I’ve been doing this long enough to know that the biggest threat to a 401(k) plan isn’t the Department of Labor, trial lawyers, or even bad investments. It’s a spreadsheet that someone created in 2017 and has been copying ever since. That spreadsheet has formulas nobody understands, tabs nobody checks, and assumptions that died during the Obama administration. Yet it quietly runs the plan like an unelected dictator.
Every correction project starts the same way. A sponsor swears the census is perfect because “it comes straight from payroll.” Then you open the file and discover three different definitions of compensation, hire dates that change from column to column, and a column labeled “Notes—Don’t Touch” that everyone has been touching for five years. The spreadsheet becomes the truth, and the plan document becomes a suggestion.

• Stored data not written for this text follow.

We ran r2SCAN on Ti₂Pd₅Pt₅ (C2/m, No. 12) and found that its ⟨V_Bader⟩(Ti) is 9.0 Å^3, its ⟨V_Bader⟩(Pd) is 14.9 Å^3 and its ⟨V_Bader⟩(Pt) is 17.4 Å^3.
When C₂₆H₁₈Br₂N₂Ni (P1̄, No. 2) is calculated with r2SCAN+rVV10, the ⟨V_Bader⟩(N) is 15.9 Å^3, the ⟨V_Bader⟩(H) is 6.5 Å^3, the ⟨V_Bader⟩(Ni) is 12.9 Å^3, the ⟨V_Bader⟩(C) is 11.1 Å^3 and the ⟨V_Bader⟩(Br) is 38.1 Å^3.
When Zr₂Co₃ (Fdd2, No. 43) is calculated with r2SCAN, the ⟨V_Bader⟩(Zr) is 14.5 Å^3 and the ⟨V_Bader⟩(Co) is 15.8 Å^3.
We ran r2SCAN on Hf₆Zn₅In (Immm, No. 71) and found that its ⟨V_Bader⟩(Hf) is 17.0 Å^3, its ⟨V_Bader⟩(Zn) is 18.9 Å^3 and its ⟨V_Bader⟩(In) is 23.6 Å^3.
When Sr₂CaSi₂ (Immm, No. 71) is calculated with r2SCAN, the ⟨V_Bader⟩(Sr) is 22.0 Å^3, the ⟨V_Bader⟩(Ca) is 17.7 Å^3 and the ⟨V_Bader⟩(Si) is 42.6 Å^3.
When Ca₂Pd₇Si₄ (Pmn2₁, No. 31) is calculated with r2SCAN, the ⟨V_Bader⟩(Ca) is 13.2 Å^3, the ⟨V_Bader⟩(Pd) is 19.1 Å^3 and the ⟨V_Bader⟩(Si) is 14.4 Å^3.
We ran r2SCAN on CuAu₈Ga₂ (C2/m, No. 12) and found that its ⟨V_Bader⟩(Cu) is 11.4 Å^3, its ⟨V_Bader⟩(Au) is 20.0 Å^3 and its ⟨V_Bader⟩(Ga) is 13.6 Å^3.
When gamma-TiCu is calculated with r2SCAN, the ⟨V_Bader⟩(Ti) is 12.5 Å^3 and the ⟨V_Bader⟩(Cu) is 15.2 Å^3.
When Ba₂Ni₃Fe₈Sb₂O₂₂ (C2/m, No. 12) is calculated with r2SCAN+U, the ⟨V_Bader⟩(Ba) is 22.9 Å^3, the ⟨V_Bader⟩(Ni) is 9.9 Å^3, the ⟨V_Bader⟩(Fe) is 8.0 Å^3, the ⟨V_Bader⟩(Sb) is 9.2 Å^3 and the ⟨V_Bader⟩(O) is 12.6 Å^3.
We ran r2SCAN on YbPdH₃ (Pm3̄m, No. 221) and found that its ⟨V_Bader⟩(Yb) is 15.7 Å^3, its ⟨V_Bader⟩(Pd) is 18.2 Å^3 and its ⟨V_Bader⟩(H) is 5.5 Å^3.
We ran r2SCAN on K2TlAgF6 (P21/c) and found that its ⟨V_Bader⟩(K) is 19.6 Å^3, its ⟨V_Bader⟩(Tl) is 15.2 Å^3, its ⟨V_Bader⟩(Ag) is 19.4 Å^3 and its ⟨V_Bader⟩(F) is 16.3 Å^3.
We ran r2SCAN on V3C (Cmcm) and found that its ⟨V_Bader⟩(V) is 10.7 Å^3 and its ⟨V_Bader⟩(C) is 10.7 Å^3.
When ordered IrGa₀.₅Al₁.₅ (Pmc2₁, No. 26) is calculated with r2SCAN, the ⟨V_Bader⟩(Ir) is 29.2 Å^3, the ⟨V_Bader⟩(Ga) is 13.3 Å^3 and the ⟨V_Bader⟩(Al) is 5.7 Å^3.
We ran r2SCAN on Mg₂CuAg (P4/mmm, No. 123) and found that its ⟨V_Bader⟩(Mg) is 6.1 Å^3, its ⟨V_Bader⟩(Cu) is 25.9 Å^3 and its ⟨V_Bader⟩(Ag) is 28.4 Å^3.
When Zn2Co3O8 (P-1) is calculated with r2SCAN+U, the ⟨V_Bader⟩(Zn) is 9.6 Å^3, the ⟨V_Bader⟩(Co) is 6.6 Å^3 and the ⟨V_Bader⟩(O) is 11.0 Å^3.
When BaLaPd₁₀ (Pmmm, No. 47) is calculated with r2SCAN, the ⟨V_Bader⟩(Ba) is 23.6 Å^3, the ⟨V_Bader⟩(La) is 20.9 Å^3 and the ⟨V_Bader⟩(Pd) is 18.2 Å^3.
When Ni4Be3Si (R-3m) is calculated with r2SCAN, the ⟨V_Bader⟩(Ni) is 14.3 Å^3, the ⟨V_Bader⟩(Be) is 2.1 Å^3 and the ⟨V_Bader⟩(Si) is 10.7 Å^3.
We ran r2SCAN on CaPd₂InGa (P4/nmm, No. 129) and found that its ⟨V_Bader⟩(Ca) is 14.6 Å^3, its ⟨V_Bader⟩(Pd) is 24.2 Å^3, its ⟨V_Bader⟩(In) is 22.1 Å^3 and its ⟨V_Bader⟩(Ga) is 16.8 Å^3.
We ran r2SCAN on VPt9In2 (P4/mmm) and found that its ⟨V_Bader⟩(V) is 9.1 Å^3, its ⟨V_Bader⟩(Pt) is 17.1 Å^3 and its ⟨V_Bader⟩(In) is 12.8 Å^3.
When Ca₂YRuO₆ (Pc, No. 7) is calculated with r2SCAN, the ⟨V_Bader⟩(Ca) is 11.4 Å^3, the ⟨V_Bader⟩(Y) is 12.7 Å^3, the ⟨V_Bader⟩(Ru) is 9.7 Å^3 and the ⟨V_Bader⟩(O) is 13.5 Å^3.
We ran r2SCAN+rVV10 on C₇H₂F₅NO (P2₁/c, No. 14) and found that its ⟨V_Bader⟩(C) is 8.1 Å^3, its ⟨V_Bader⟩(H) is 2.5 Å^3, its ⟨V_Bader⟩(O) is 16.5 Å^3, its ⟨V_Bader⟩(N) is 17.0 Å^3 and its ⟨V_Bader⟩(F) is 14.9 Å^3.
We ran r2SCAN+rVV10 on Rb4AgAuBi2 (C2/m) and found that its ⟨V_Bader⟩(Rb) is 31.8 Å^3, its ⟨V_Bader⟩(Ag) is 34.6 Å^3, its ⟨V_Bader⟩(Au) is 39.0 Å^3 and its ⟨V_Bader⟩(Bi) is 51.9 Å^3.
When TiVPtZn (F-43m) is calculated with r2SCAN, the ⟨V_Bader⟩(Ti) is 10.0 Å^3, the ⟨V_Bader⟩(V) is 12.1 Å^3, the ⟨V_Bader⟩(Pt) is 23.8 Å^3 and the ⟨V_Bader⟩(Zn) is 12.8 Å^3.
When γ-B is calculated with r2SCAN, the ⟨V_Bader⟩(B) is 7.0 Å^3.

The problem isn’t technology. The problem is faith. People believe numbers because they look confident. A spreadsheet never hesitates, never admits it’s confused, and never says, “I might be wrong.” Human beings, on the other hand, are messy, so we trust the neat rows instead of the messy reality. That’s how you get late deposit calculations based on the wrong pay frequency or eligibility lists that still include employees who retired during the Bush presidency.
Plan providers spend half their careers arguing with files. We ask simple questions like, “Where did this column come from?” and the answer is usually, “The old bookkeeper created it.” The old bookkeeper has been gone longer than some participants have been alive, but the column remains, immortal and incorrect.
If you want to improve a plan, don’t start with investments or fees. Start with the spreadsheet that feeds everything else. Treat it like a suspect, not a witness. Until you do, the plan will be governed by a piece of software with no fiduciary duty and no fear of litigation—and that is a terrifying plan administrator.